Halloween Dilemma: Lawyer’s Interview of Employee–Complainant Leads to Privilege and Ethical Concerns

In many internal investigations, the first item on a lawyer’s checklist is to interview the employee making the complaint. After all, it is difficult to conduct a thorough investigation without knowing all aspects of the grievance.

But privilege and ethical issues may arise before the lawyer checks the first box. Does the attorney–client privilege protect the interview from discovery in subsequent litigation brought by the complainer?
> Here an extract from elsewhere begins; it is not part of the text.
["O", 0.6439, 0.8153, 0.9626], ["O", 0.5007, 0.2646, 0.855], ["O", 0.3208, 0.804, 0.9042], ["O", 0.354, 0.3597, 0.7239], ["O", 0.6516, 0.9948, 0.7327], ["O", 0.282, 0.7906, 0.7446], ["O", 0.3195, 0.6648, 0.6687], ["O", 0.3053, 0.1542, 0.6671], ["B", 0.3451, 0.9233, 0.8228], ["O", 0.0199, 0.704, 0.9039], ["Sc", 0.6487, 0.7474, 0.8161], ["Sc", 0.4706, 0.5085, 0.8745], ["Sc", 0.1841, 0.8491, 0.875], ["O", 0.1799, 0.064, 0.7137], ["O", 0.157, 0.497, 0.7184], ["O", 0.6554, 0.5855, 0.8449], ["Sc", 0.9983, 0.3221, 0.6928], ["Sc", 0.6755, 0.3443, 0.7578], ["Sc", 0.0074, 0.3348, 0.939], ["O", 0.8987, 0.2133, 0.785], ["O", 0.5404, 0.2104, 0.7249], ["O", 0.632, 0.9593, 0.9063]]}, "definitions": "The barrier for holes is the channel's valence edge less the insulator's, and that for electrons is the insulator's conduction edge less the channel's. By our own rule, the glass's valence edge passes over one filled level for every 20 anions, which in oxides usually puts it 0.2 to 0.7 eV under the highest, and with nitrogen can put it further. Its conduction edge passes over up to as many empty levels that are spread over fewer than ten atoms.", "run_times": ["r²SCAN and HSE06 on the channel's crystal (8 atoms): 8 s on 16 vCPUs (Intel Xeon).", "melt, quench and vibrations of the glass with PET-MAD, 6 runs (105 atoms): 1,580 to 1,895 s each on 4 vCPUs (AMD EPYC).", "r²SCAN relaxation of the glass in the DFT code, 6 runs (105 atoms): 182 to 604 s each on 16 vCPUs (AMD EPYC, Intel Xeon).", "levels of the glass in the DFT code, once with HSE06 and twice with dielectric-dependent PBE0, 6 runs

If the complainer informs company counsel that she has retained a lawyer, may the interview move forward within ethical guidelines?

An Ohio appellate court answered the former question and raised eyebrows at the latter. The court ruled that the privilege does not protect the interview from discovery, although the work-product doctrine protects the lawyer’s interview notes. And interviewing the complainer after learning she has counsel may implicate Model Rule 4.2. Smith v. The Technology House, Ltd., 2019 WL 2746868 (Ohio Ct. App. June 28, 2019). You may read the decision here.
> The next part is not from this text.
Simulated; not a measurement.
{"series": "on AlN(10-10), with one NH₂ on each top Al and one H on each top N: AlL₃ binds at N–H and loses L as HL", "what_changes": "the ligand L", "about": "These values are gathered from the members' own records, and the series may have further members that aren't given here. A pair of members is compared in the methods that have both. The methods disagree on it if two put it in opposite orders, each by more than any stated margin, and it's otherwise too close to tell if one is within that margin. Signs are counted likewise. A percentage is null where the mean size is within the margin. Agreement between methods doesn't show that they're right.", "quantities": [{"quantity": "the barrier from the lowest earlier minimum on the surface to the saddle, in eV", "methods_and_checks": ["Plane-wave PAW DFT on slabs in the DFT code, with no zero-point terms. A learned potential proposed the structures, r²SCAN+rVV10 converged them, and any other method is a single point on those. This sort of step missed our check against measurements. Against 4 measured apparent activation energies, of silanes with silica's OH and of water with Al–CH₃, with zero-point terms added, r²SCAN+rVV10 was off by 0.27 eV on average (31% of their mean size), and too low in 2. On the same structures the error was 0.26 eV (30%) in HSE06-D3(BJ), 0.28 eV (33%) in rev-vdW-DF2, 0.48 eV (56%) in RPBE. Of 5 differences over 0.3 eV between those cases, r²SCAN+rVV10 had the right sign in 3, and was off by 0.45 eV (55%) on average. One reference was measured in supercritical CO₂, and one is our slope through two measured rates. No barrier of a metal precursor, or on a nitride, was checked. As a rough test of energies, one molecule's ligand exchanges in r²SCAN+rVV10 released this share of a whole cycle's measured heat, which includes the film's condensation: 72% for Al₂O₃. RPBE has no dispersion term, so can put a state that dispersion binds, as it does a large adsorbed molecule, far too high. The methods' agreement is therefore also counted without it."], "members": [{"member": "Br (monomer)", "r²SCAN+rVV10": 0.53, "HSE06-D3(BJ)": 0.53, "rev-vdW-DF2": 0.5, "RPBE": 0.49, "ωB97M-V": 0.59}, {"member": "Cl (monomer)", "r²SCAN+rVV10": 0.71, "HSE06-D3(BJ)": 0.71, "rev-vdW-DF2":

By the Way, I have a Lawyer

While working at The Technology House in Northeast Ohio, Bud Gear allegedly approached employee Brandy Smith, asked her to “have sex in the back,” and told her she “had a nice ass.” On October 30, 2017, Brandy reported the alleged conduct to Nichole Gear, the HR Manager—and Bud’s daughter.
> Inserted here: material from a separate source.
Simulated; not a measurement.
{"title": "Co-reactant's ligand exchange, on hydroxylated monoclinic HfO₂(001), with 7.6 bridging OH per nm²: first HfCl₄ binds at O–H and loses Cl as HCl; and in this step H₂O replaces the grafted group's Cl with OH, releasing HCl", "sort": "co-reactant's ligand exchange", "process": "Steps of this sort occur in a co-reactant's half-cycle of atomic layer deposition. These molecules and this surface are one of many combinations that were calculated for comparison, and need not be a working process.", "equation": "O–HfCl₃* + H₂O → O–HfCl₂(OH)* + HCl", "notation": "A star marks what is bound to the surface. The atoms before a grafted atom count the surface's hydrogens that its ligands have taken, and it may be bonded to more.", "surface": "hydroxylated monoclinic HfO₂(001), with 7.6 bridging OH per nm², carrying the product of O–H* + HfCl₄ → O–HfCl₃* + HCl. Its Hf atom is bonded to two O and one OH of the face's own. Beyond those equations, a proton has moved between the face's own groups, making an OH bonded to two Hf", "molecules": ["HfCl₄, hafnium tetrachloride", "H₂O, water", "HCl, hydrogen chloride"], "series": [{"series": "on several surfaces: first HfCl₄ binds at X–H and loses Cl as HCl; and in this step H₂O replaces the grafted group's Cl with OH, releasing HCl", "what_changes": "the surface", "here": "hydroxylated monoclinic HfO₂(001), with 7.6 bridging OH per nm²"}, {"series": "on hydroxylated monoclinic HfO₂(001), with 7.6 bridging OH per nm²: first MCl₄ binds at O–H and loses Cl as HCl; and in this step H₂O replaces the grafted group's Cl with OH, releasing HCl", "what_changes": "the central atom M", "here": "Hf"}, {"series": "on hydroxylated monoclinic HfO₂(001), with 7.6 bridging OH per nm²: first HfL₄ binds at O–H and loses L as HL; and in this step H₂O replaces the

Nichole immediately retained counsel because, as she later said in a sworn declaration, she “believed that, given the nature of [Brandy’s] claims, … there was the prospect of litigation being filed.”

On Halloween morning, Technology House’s lawyer began his investigation, including interviewing Brandy. Brandy excused herself, contacted her lawyer, returned to the meeting, and informed the company’s lawyer that she was represented by counsel.

The interview continued for an hour, with a tape recorder running.

Privileged Interview?

In a subsequent sexual-harassment lawsuit, Brandy moved to compel production of her recorded interview. Technology House objected, claiming that its lawyer conducted the investigation to provide it with legal advice, and the privilege covered his investigation interviews, including Brandy’s.

The court rejected this privilege assertion. Although Brandy was an employee at the time of her Halloween interview, Technology House knew before the interview began that Brandy could file suit. Moreover, she told the interviewing lawyer that she retained counsel. For these reasons, the Court found that—

Technology House could not reasonably expect that the substance of the interview would have the character of a confidential communication between an attorney and client which underlies the reason for the privilege.

The Court found that a “de facto adversarial relationship existed between the parties and, therefore, the substance of that interview falls outside the privilege.”

What about Work Product?

The Court recognized, however, that the work-product doctrine protected documents recording the lawyer’s assessment of the interview.

Ethical Concerns

Model Rule 4.2 prohibits a lawyer from talking with an individual—about the subject of the representation—when he or she knows that person is represented by a lawyer. The exception is that an interview may proceed if the lawyer obtains consent from interviewee’s lawyer.

Although Brandy complained about it, the trial court apparently did not address whether continuing the interview after learning of the employee’s representation implicated this ethical rule. The appellate court likewise did not address the issue head-on, commenting only as follows:

We note a judge’s responsibility to perform the duties of the judicial office impartially, competently, and diligently, and, in particular Rule 2.15 of the Ohio Code of Judicial Conduct (“[a] judge having knowledge that a lawyer has committed a violation of the Ohio Rules of Professional Conduct that raises a question regarding the lawyer’s honesty, trustworthiness, or fitness as a lawyer in other aspects shall inform the appropriate authority”).

What does that mean? Is it an instruction to the trial judge? Is it a warning? Is it nothing?

Whatever the meaning, it is scary stuff, indeed.